4. The Crust and Geologic Time

  • Sedimentation Stages in Outcrops: Sedimentation, compaction, uplift, erosion, and burial stages.

  • Plate Tectonics: Theory explaining the movement of Earth’s lithospheric plates. In petroleum engineering, it is crucial for understanding basin formation and hydrocarbon traps.

  • Three Principal Subsurface Stresses: Vertical stress, maximum horizontal stress, and minimum horizontal stress.

  • Stress Regimes and Hydrocarbon Basins:

    • Extensional Regime: Rift basins (e.g., East Africa).

    • Compressional Regime: Foreland basins (e.g., Rocky Mountains).
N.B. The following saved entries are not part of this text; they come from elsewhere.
Simulation summary

* Pt1 Rh1 V1 Zn1 [P4mm]: DFT-r2SCAN mean spins with what they induce (V) 1.09 μB
* C16H15NO3S2 [P-1]: r²SCAN+rVV10 nearest neighbours (H–N) 1.03 Å, nearest neighbours (C–H) 1.08 Å, nearest neighbours (C–C) 1.36 Å, nearest neighbours (C–O) 1.36 Å, nearest neighbours (O–S) 1.44 Å, nearest neighbours (C–S) 1.71 Å
* Nb1 O4 V1 [I41md]: DFT-HSE06 sizes of the largest moments within atomic spheres (V) 1.53 μB
* Br8 Cd1 Cs3 Rb3 [R-3m]: r²SCAN+rVV10 electron mass (in the ab plane) 0.53 m_e, electron mass (along c) 0.54 m_e
* Cu3 S1 Se1 [P63mc]: DFT-r2SCAN resistivity times mean free path along worst axis 19.5 ×10⁻¹⁶ Ω m²
* In6 Mg5 Sc1 [Immm]: DFT-r2SCAN width of hyperbolic range 0.00 eV, mean interband ε2 from 800 to 2500 nm 55
* P3 Re1 [Pnma]: DFT-r2SCAN electrons per atom (filled shells, Re 5d) 6.2, band centre from the valence band top (filled shells, Re 5d) -3.11 eV, electrons per atom (filled shells, P 3p) 3.4, band centre from the valence band top (filled shells, P 3p) -5.12 eV
* Au1 Bi1 K1 Na1 [P21/m]: r²SCAN+rVV10 volume 29.8 Å³ per atom
* Na1 O6 Pa1 Sc2 [R3]: DFT-r2SCAN electron density of states mass 31 m_e, effective density of conduction states at 300 K 4.4e+21 per cm³, distance to the next conduction band 0.40 eV, hole mass 4.1 m_e, hole density of states mass 11 m_e, effective density of valence states at 300 K 9.1e+20 per cm³
* Ca1 Cu1 Ge2 Mn1 [I-4m2]: r²SCAN + spin-orbit coupling magnetic anisotropy constant -0.24 MJ/m³, magnetic anisotropy energy -0.14 meV per magnetic atom
* Au1 Ta2 W1 [Cmmm]: DFT-r2SCAN colour CIELAB (L*) 81, colour CIELAB (a*) -1, colour CIELAB (b*) 5, colour CIELAB (C*) 5
* Nb1 V1 W6 [P4/mmm]: DFT-r2SCAN shear modulus 126 GPa, Young's modulus 329 GPa, Poisson ratio 0.31, density 16.4 g/cm³, hydrostatic bulk modulus 286 GPa, universal anisotropy index 0.13
* LiCrCl4 [Imma]: r²SCAN+U nearest neighbours (Cr–Cl) 2.33 Å, nearest neighbours (Li–Cl) 2.50 Å
* Cr3 Ga1 Se8 V1 [R3m]: DFT-r2SCAN quadrupole coupling size (Cr) 3.39 MHz, highest NQR line (Cr) 1.89 MHz, field gradient Vzz (V) 1.86 ×10²¹ V/m², field gradient's asymmetry (V) 0.00, quadrupole coupling size (V) 2.33 MHz, highest NQR line (V) 0.500 MHz
* Cu1 Hf2 Zn1 [Amm2]: DFT-r2SCAN quadrupole coupling size (Zn) 21.9 MHz, highest NQR line (Zn) 6.57 MHz
* Al2 Ca3 Zn4 [C2/m]: DFT-r2SCAN bulk modulus 49 GPa
* Ru7 V3 [Immm]: DFT-r2SCAN permittivity at 633 nm (ε1) -1.5, permittivity at 633 nm (ε2) 56
* Zn2SnSiAs4 [I-4], 119Sn Mössbauer spectrum: DFT-r2SCAN isomer shift against CaSnO3 or SnO2 (Sn) 1.81 mm/s, quadrupole splitting (Sn) 0.07 mm/s, field gradient Vzz (Sn) -0.87 ×10²¹ V/m², field gradient's asymmetry (Sn) 0.00
* BiFe2SnO6 [P1]: r²SCAN+U hole mass (at 3° from [101]) 5.9 m_e, hole mass (at 18° from [11−1]) 14 m_e
* Ca2 Te3 Y1 [Immm]: r²SCAN+rVV10 interband ε2 (3 eV) 2.8, interband ε2 (5 eV) 8.3
* S1 Ta2 [Pbcm]: DFT-r2SCAN plasma frequency 1.61 eV, rms Fermi velocity 2.34 ×10⁵ m/s, resistivity times mean free path 47.9 ×10⁻¹⁶ Ω m², lowest plasma frequency 1.32 eV, highest plasma frequency 1.94 eV, resistivity times mean free path along best axis 36.2 ×10⁻¹⁶ Ω m²
* Mo1 Rb2 S3 [P-1]: r²SCAN+rVV10 field gradient Vzz (Mo) -5.60 ×10²¹ V/m², field gradient's asymmetry (Mo) 0.40, quadrupole coupling size (Mo) 2.98 MHz, highest NQR line (Mo) 0.868 MHz
* La1 Ru2 Sn2 [I4/mmm]: DFT-r2SCAN mean Bader basin volume (La) 23.2 Å³, mean Bader basin volume (Ru) 21.8 Å³, mean Bader basin volume (Sn) 22.4 Å³
* F2 In2 O5 Ra3 [I4/mmm]: r²SCAN + spin-orbit coupling valence spin splitting 0.00 meV, valence spin splitting coefficient α 0.00 eV Å, conduction spin splitting 0.00 meV, conduction spin splitting coefficient α 0.00 eV Å
* CrNi2Pt [P4/mmm]: DFT-r2SCAN net magnetic moment 0.55 μB per atom
* Co1 Ni1 Sc1 Sn1 [F-43m]: DFT-r2SCAN permittivity at 633 nm (ε1) 5.0, permittivity at 633 nm (ε2) 29
* Au3 Cr2 Pd4 [C2/m]: DFT-r2SCAN electrons per atom (filled shells, Cr 3d) 4.9, band centre from the Fermi level (filled shells, Cr 3d) -1.60 eV, electrons per atom (filled shells, Pd 4d) 9.4, band centre from the Fermi level (filled shells, Pd 4d) -2.52 eV, electrons per atom (filled shells, Au 5d) 9.7, band centre from the Fermi level (filled shells, Au 5d) -4.47 eV
* Al1 Fe6 V1 [P4/mmm]: DFT-r2SCAN interband ε2 (0.5 eV) 46, interband ε2 (0.75 eV) 52, interband ε2 (1 eV) 53, interband ε2 (1.25 eV) 36, interband ε2 (1.5 eV) 26, interband ε2 (2 eV) 21
* F6 Fe1 Mg1 Tl2 [Immm]: r²SCAN+U net magnetic moment 0.00 μB per atom
* Sr2MgPd4Ga3 [P-4m2]: DFT-r2SCAN formation energy -0.73 eV per atom
* H7 Na1 O16 S4 [P1]: r²SCAN+rVV10 nearest neighbours (H–O) 0.99 Å, nearest neighbours (S–O) 1.43 Å, nearest neighbours (Na–O) 2.27 Å
* NaFe3(SO4)2(OH)6 [C2]: r²SCAN+U net magnetic moment 0.00 μB per atom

    • Strike-Slip Regime: Transform boundaries (e.g., San Andreas Fault).

  • Importance of Subsurface Stresses: Understanding stresses aids in wellbore stability, fracture stimulation, and reservoir management.

  • Hydrostatic Pressure: Pressure due to the weight of fluid at a given depth. Overpressure is pressure exceeding hydrostatic pressure due to rapid burial or fluid migration.

5. Reservoir Fluids

  • Organic Components in Natural Gas and Crude Oil: Methane, ethane, propane, butane, and hydrocarbons with varying chains.

  • Valuable Components: Methane is highly valuable for its versatility as a fuel.

  • Physical Properties of Hydrocarbons:

    • Specific Gravity: Density of the hydrocarbon compared to water.

    • API Gravity: Measures the density of crude oil.

    • Viscosity: Measures resistance to flow.

  • Phase Diagram and Fluid Phase Changes: Shows temperature and pressure changes that affect fluid phases (liquid, gas).

  • Bubble Point and Dew Point: The bubble point is the pressure where liquid starts to vaporize, and the dew point is where vapor begins to condense.

  • PT Path Differences in Reservoir vs. Production: PT path in the reservoir is stable compared to the fluctuations seen during production due to pressure drops and cooling.